According to research firm Coalition Ltd, in 2013 JPMorgan ranked first in investment banking, equities origination, fixed income, commodities and currencies, while coming in second for derivatives products.

Unfortunately, JPM ranked sixth globally in cash equities in 2013 reflecting a 5th place rank in North America, a seventh place rank in EMEA and an 8th place finish in Asia.

Most industry experts explain JPM’s struggles in cash equities to be a result of weakness in electronic equities trading.  While most of JPM’s competitors have been investing heavily in this area in recent years, JMP focused instead on sales and equity research.  Only recently has JPM started investing in boosting its electronic trading capabilities.

A study released recently by Tabb Group backed up this contention.  In a survey of 58 head equity traders of both long only investors and hedge funds in Europe, the UK and the US, Tabb found that they rated UBS, Morgan Stanley and Credit Suisse as the best providers of electronic equity trading systems.  JPMorgan was not mentioned.

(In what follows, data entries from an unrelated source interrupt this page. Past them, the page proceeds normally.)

Si dangling bond bonded to two Si atoms and one Ge atom near the interface of a HfO2/SiO2 gate stack on strained Si0.75Ge0.25(001), Si0.75Ge0.25 at the in-plane lattice constant of Si & 0.4 Å into the Si0.75Ge0.25 from interface 1, the upper (001) face of Si0.75Ge0.25 against SiO2, total charge +1, reaction: Si-H + H on an anion → bare Si + H2 & HSE06 + transition-state theory with a kT/h prefactor & one path at one site in one model; the reactants have a lower arrangement; this method missed its lab check & log10 of the zero-point-energy-corrected forward reaction frequency in Hz (s⁻¹) at 125 °C 0.4; log10 of the zero-point-energy-corrected forward reaction frequency in Hz (s⁻¹) at 400 °C 5.7 \\
oxygen atom at a regular site near the amorphous Al2O3/amorphous InGa3Zn2O8 interface & 1.9 Å into the amorphous Al2O3 from interface 2, total charge +1, reaction: O-H → H on another O, sought towards the channel's middle & HISS + transition-state theory with a kT/h prefactor & one path at one site in one model; not checked against measurements & log10 of the zero-point-energy-corrected forward reaction frequency in Hz (s⁻¹) at 125 °C 6.6; log10 of the zero-point-energy-corrected forward reaction frequency in Hz (s⁻¹) at 400 °C 9.4 \\
oxygen vacancy near the a-Al2O3/a-SiO2 interface & 0.9 Å into the amorphous SiO2 from interface 1, total charge 0, reaction: Si-Si + H2 → Si-H + H-Si & RPBE + transition-state theory with a kT/h prefactor & one path at one site in one model; not checked against measurements & log10 of the zero-point-energy-corrected forward reaction frequency in Hz (s⁻¹) at 125 °C -21.6; log10 of the zero-point-energy-corrected forward reaction frequency in Hz (s⁻¹) at 400 °C -7.3; base-10 logarithm of the reverse rate constant (s⁻¹) including zero-point energy at 125 °C -6.8; base-10 logarithm of the reverse rate constant (s⁻¹) including zero-point energy at 400 °C 1.5 \\
a regular O atom near the interface of amorphous HfO2 on amorphous In3GaZn2O8 & 1.2 Å into the amorphous HfO2 from interface 2, total charge +1, reaction: O-H → H on another O, sought towards the channel's middle & HISS + transition-state theory with a kT/h prefactor & one path at one site in one model; not checked against measurements & log10 of the zero-point-energy-corrected forward reaction frequency in Hz (s⁻¹) at 125 °C 10.1; log10 of the zero-point-energy-corrected forward reaction frequency in Hz (s⁻¹) at 400 °C 11.5 \\
an S vacancy near the interface of h-BN on monolayer MoS2 & 1.5 Å into the monolayer MoS2 from interface 1, total charge 0, reaction: the S vacancy + H2 → 2 H on its cations & r2SCAN+rVV10 + transition-state theory with a kT/h prefactor & one path at one site in one model; may include a change elsewhere in the stack; a lower spin state wasn't relaxed; not checked against measurements & log10 of the zero-point-energy-corrected forward reaction frequency in Hz (s⁻¹) at 125 °C 8.0; log10 of the zero-point-energy-corrected forward reaction frequency in Hz (s⁻¹) at 400 °C 10.2; base-10 logarithm of the reverse rate constant (s⁻¹) including zero-point energy at 125 °C 1.0; base-10 logarithm of the reverse rate constant (s⁻¹) including zero-point energy at 400 °C 6.1 \\
dangling bond of N3≡Ga• type near the SiO2 interface with both polar faces of GaN & 0.7 Å into the GaN from interface 1, the Ga face, (0001), of GaN against SiO2, total charge 0, reaction: Ga• + H2 → Ga-H + H & LC-ωPBE + transition-state theory with a kT/h prefactor & one path at one site in one model; the released atom ends up bonded, not free; an end point may not be fully relaxed; not checked against measurements & log10 of the zero-point-energy-corrected forward reaction frequency in Hz (s⁻¹) at 125 °C 2.8; log10 of the zero-point-energy-corrected forward reaction frequency in Hz (s⁻¹) at 400 °C 7.2; base-10 logarithm of the reverse rate constant (s⁻¹) including zero-point energy at 125 °C 8.7; base-10 logarithm of the reverse rate constant (s⁻¹) including zero-point energy at 400 °C 10.6 \\
a regular Hf-O bond near the interface of amorphous HfO2 on amorphous InGa3Zn2O8 & 3.0 Å into the amorphous HfO2 from interface 1, total charge 0, reaction: Hf-O + H2O → Hf-OH + H-O & RPBE + transition-state theory with a kT/h prefactor & one path at one site in one model; a route with other bond changes is lower; may include a change elsewhere in the stack; the reactants have a lower arrangement; not checked against measurements & log10 of the zero-point-energy-corrected forward reaction frequency in Hz (s⁻¹) at 125 °C -3.2; log10 of the zero-point-energy-corrected forward reaction frequency in Hz (s⁻¹) at 400 °C 3.6 \\
regular Si-O bond near the interface of monoclinic HfO2(001) on amorphous SiO2 & 0.6 Å into the amorphous SiO2 from interface 1, total charge 0, reaction: Si-O + H2 → Si-H + H-O & HSE06 + transition-state theory with a kT/h prefactor & one path at one site in one model; the bonds that change differ from those named; may include a change elsewhere in the stack; more than one step, with one saddle converged; not checked against measurements & log10 of the zero-point-energy-corrected forward reaction frequency in Hz (s⁻¹) at 125 °C -18.9; log10 of the zero-point-energy-corrected forward reaction frequency in Hz (s⁻¹) at 400 °C -5.7; base-10 logarithm of the reverse rate constant (s⁻¹) including zero-point energy at 125 °C -2.8; base-10 logarithm of the reverse rate constant (s⁻¹) including zero-point energy at 400 °C 3.9 \\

Strategy To Turn Around This Weakness

In JPMorgan’s recent investor’s day presentation, Mike Cavanagh and Daniel Pinto, co-heads of the firm’s investment bank, said the bank plans to ‘strengthen its equities position this year.’

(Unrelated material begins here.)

compound; space group; theory; result
Ir4Cu; I4/m; WC; density of states within about 0.4 eV of the Fermi level 0.939 states/eV per atom
RbAgSe; P63/mmc; GAM; volume 32.8 Å³ per atom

Part of the bank’s strategy to accomplish this would be to make continued investments in prime brokerage, electronic trading, equities (including equity research), and OTC Clearing and Collateral Management (particularly in EMEA).

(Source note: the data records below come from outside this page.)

DFT results

elementary step SiCl2I2* → SiCl2I* + I* at the Co/Si-terminated (100) surface of CoSi
functional: harmonic transition-state theory on rev-vdW-DF2
remark: this method missed its lab check on barriers
log10 of the site-normalized backward rate constant in s⁻¹ at unit coverages, 300 °C: -1.8
log10 of the reactive sticking coefficient at 300 °C: 0.0

methylated amorphous SiO2 (a model of SiOCH), with 2.8 Si-CH3 and 1.4 OH per nm², reaction O-[C10H23Si]* + Ru(EtCp)2 → O-Ru(EtCp)* + [C10H23Si]EtCp (Ru(EtCp)2 = bis(ethylcyclopentadienyl)ruthenium) at a full inhibitor layer of (dimethylamino)dimethyl(octyl)silane (bound by SiMe2(nOct)(NMe2) + H* → SiC10H23* + C2H7N; 0.7 per nm²), 1.45 nm² cell, gas at 10 Pa
functional: transition-state theory on optB88-vdW//r²SCAN+rVV10
remark: not checked against measurements; a higher saddle may lie on the way; from a constrained structure, not a true saddle; one patch of a glass that a learned potential made; the slab may have a lower form; with estimated vibrations
log10 of the site-normalized net reaction rate in s⁻¹ at 150 °C, with competing channels neglected: -39.2
log10 of the site-normalized net reaction rate in s⁻¹ at 250 °C, with competing channels neglected: -30.8
log10 of the site-normalized net reaction rate in s⁻¹ at 350 °C, with competing channels neglected: -25.1

F on O's site in amorphous In-Ga-Zn oxide (In:Ga:Zn = 2:2:1), at an O site originally bonded to Ga at 1.87 Å, Ga at 1.90 Å, In at 2.33 Å
functional: DD-PBE0
remark: a learned potential made the glass; not checked against measurements; one site in one model
(+1/-1) CTL below the CBM: -0.67 eV

amorphous In-Zn oxide (In:Zn = 1:3), Zn atom (bonded to 3 O; to 4 O without the defect; 2.82 Å from the defect) at an O vacancy holding one H (charge -1; as H on metal; the missing O was bonded to 4 Zn; nearest metals Zn at 1.3 Å, Zn at 1.7 Å, Zn at 1.7 Å, Zn at 2.8 Å and In at 3.3 Å)
functional: r2SCAN meta-GGA
remark: not checked against measurements; a learned potential made the glass; it may ionize in a larger cell; metals trap two of the electrons, and in HSE06 such forms are almost never as stable as charge +1; includes a lasting rearrangement of the glass; without the cell's charged background, about 0.2 eV higher per unit of positive charge; with the core hole its sign may differ
initial-state zinc 1s core-electron binding energy minus its mean value in the film without defects: 0.20 eV
defect-induced initial-state shift in the Zn 1s binding energy of the same atom: 0.50 eV

amorphous indium-gallium oxide (1:1 In:Ga), Ga atom (with a share of the trapped electrons; neighbours O at 1.90, 1.90, 2.02 and 2.18 Å; nearest metal In at 2.65 Å; 1.71 Å from the defect) at an O vacancy holding one H (charge -1; as H on metal; the missing O was bonded to 1 In and 2 Ga; nearest metals In at 1.5 Å, Ga at 1.7 Å, Ga at 2.7 Å, Ga at 3.5 Å and In at 3.7 Å)
functional: HSE06 on r²SCAN geometries
remark: such values missed their lab check; a learned potential made the glass; metals trap two of the electrons, and in HSE06 such forms are almost never as stable as charge +1
⁷¹Ga quadrupole coupling C_Q (eQV_zz/h): 12.7 MHz
EFG tensor asymmetry: 0.41

clean (0001) facet of Ru, reaction NiCp2 → Ni(C5H5)* + C5H5* (NiCp2 = bis(cyclopentadienyl)nickel), in-plane cell area 1.01 nm², pressure of the gas 10 Pa
functional: transition-state theory on rev-vdW-DF2//r²SCAN+rVV10
remark: this method missed its lab check on sticking probabilities; a higher saddle may lie on the way; crowded by its periodic images; the adsorbed molecule has a nearly broken bond; the product can fall back, so it assumes a further step that takes 1 s; with estimated vibrations
log10 of the site-normalized net reaction rate in s⁻¹ at 150 °C, with competing channels neglected: 3.6
log10 of the site-normalized net reaction rate in s⁻¹ at 250 °C, with competing channels neglected: 2.8
log10 of the site-normalized net reaction rate in s⁻¹ at 350 °C, with competing channels neglected: 2.2
log10 of the site-normalized net reaction rate in s⁻¹ at 450 °C, with competing channels neglected: 1.7

gas-phase dissociative electron attachment e⁻ + PhPO3H2 → C6H6O2P⁻ (SMILES O=[P](O)c1ccccc1) + OH, parent molecule: phenylphosphonic acid
functional: B2GP-PLYP-D3(BJ)//ωB97X-D3(BJ)
remark: not checked against measurements
thermochemical threshold at 0 K: 2.94 eV

gaseous InCl2(NH2), name: amidodichloroindium
functional: ωB97X-D3(BJ)
Hirshfeld charge on In: 0.68 e
per-atom Cl Hirshfeld charge: -0.26 e
Hirshfeld fragment charge of the amide (NH2) ligand: -0.17 e

amorphous 1:2:1 indium-gallium-zinc oxide, Ga atom (bonded to 5 O; 3.87 Å from the defect) at an O vacancy holding two H (charge 0; as two H on metals; the missing O was bonded to 3 In; nearest metals In at 2.1 Å, In at 2.1 Å, In at 2.1 Å, Ga at 3.2 Å and Zn at 3.7 Å)
functional: r2SCAN meta-GGA
remark: such values missed their lab check; a learned potential made the glass
⁷¹Ga quadrupole coupling C_Q (eQV_zz/h): -10.1 MHz
EFG tensor asymmetry: 0.59

surface-bound HI on (210)-oriented HfSi (silicon termination, axial lengths b < c < a)
functional: rev-vdW-DF2
remark: this method missed its lab check on binding energies
ΔG_ads (harmonic approximation, 200 °C, 10 Pa): 0.35 eV
ΔG_ads (harmonic approximation, 300 °C, 10 Pa): 0.57 eV
ΔG_ads (harmonic approximation, 400 °C, 10 Pa): 0.78 eV

the gas-phase dissociative ionization e⁻ + AlH(NHtBu) → Al(NHtBu) + H⁺ + 2 e⁻
functional: PBE0-D3(BJ)//ωB97X-D3(BJ)
remark: not checked against measurements
thermochemical threshold at 0 K: 15.45 eV

indium gallium zinc oxide InGaZnO4 (space group #10), Li-on-Zn substitution complexed with a Si-on-Ga substitution, Ga and Zn ordered in rows, charge 0, C1 symmetry, local vibrational mode: the highest of 4
functional: HSE06 at r²SCAN's lattice
remark: its lab check passed, but had no case like this
harmonic vibrational wavenumber: 911 1/cm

However, some at the bank suggest that JPM just needs to get more aggressive with customers making sure they get paid for the services they provide – a move that their competitors have been much better at than JPM.

Tim Throsby, global head of equities in London explained this issue, “In the past, those top players in this space were very aggressive in having persistent, repeated conversations with their clients, saying, ‘What are you giving us?  That was never our approach. That’s something that other firms were far more effective at earlier than we were.”

Why Bother?

However, some might ask whether it makes sense for JPM to try and boost its position in cash equities.  After all, the cash equities business has suffered from falling volumes and squeezed profit margins in recent years.

In fact some European banks cut back on their cash equities businesses given these tough market dynamics.  For example, Barclays, Nomura, and UniCredit have all reduced their equities businesses in the past six months.

Despite these trends, JPM management feel that the equities business can be profitable, particularly for the top players in the business, with the top three firms in cash equities generating handsome profits.

JPM’s Ultimate Goal

Throsby summed up JPMorgan’s goal for its cash equities business, saying “One of the big themes for the firm is to bring cash equities up to that same level [as the rest of the bank].  There are some very obvious areas where we are working to improve, and where we think there is a great opportunity.  Third or fourth place would be a realistic medium-term ambition, with second or third in the long term.”

That’s a pretty big ambition to move from 6th to 2nd in cash equities, but given what JPMorgan has done with the rest of its business, your probably don’t want to bet against them.  We will just have to wait and see.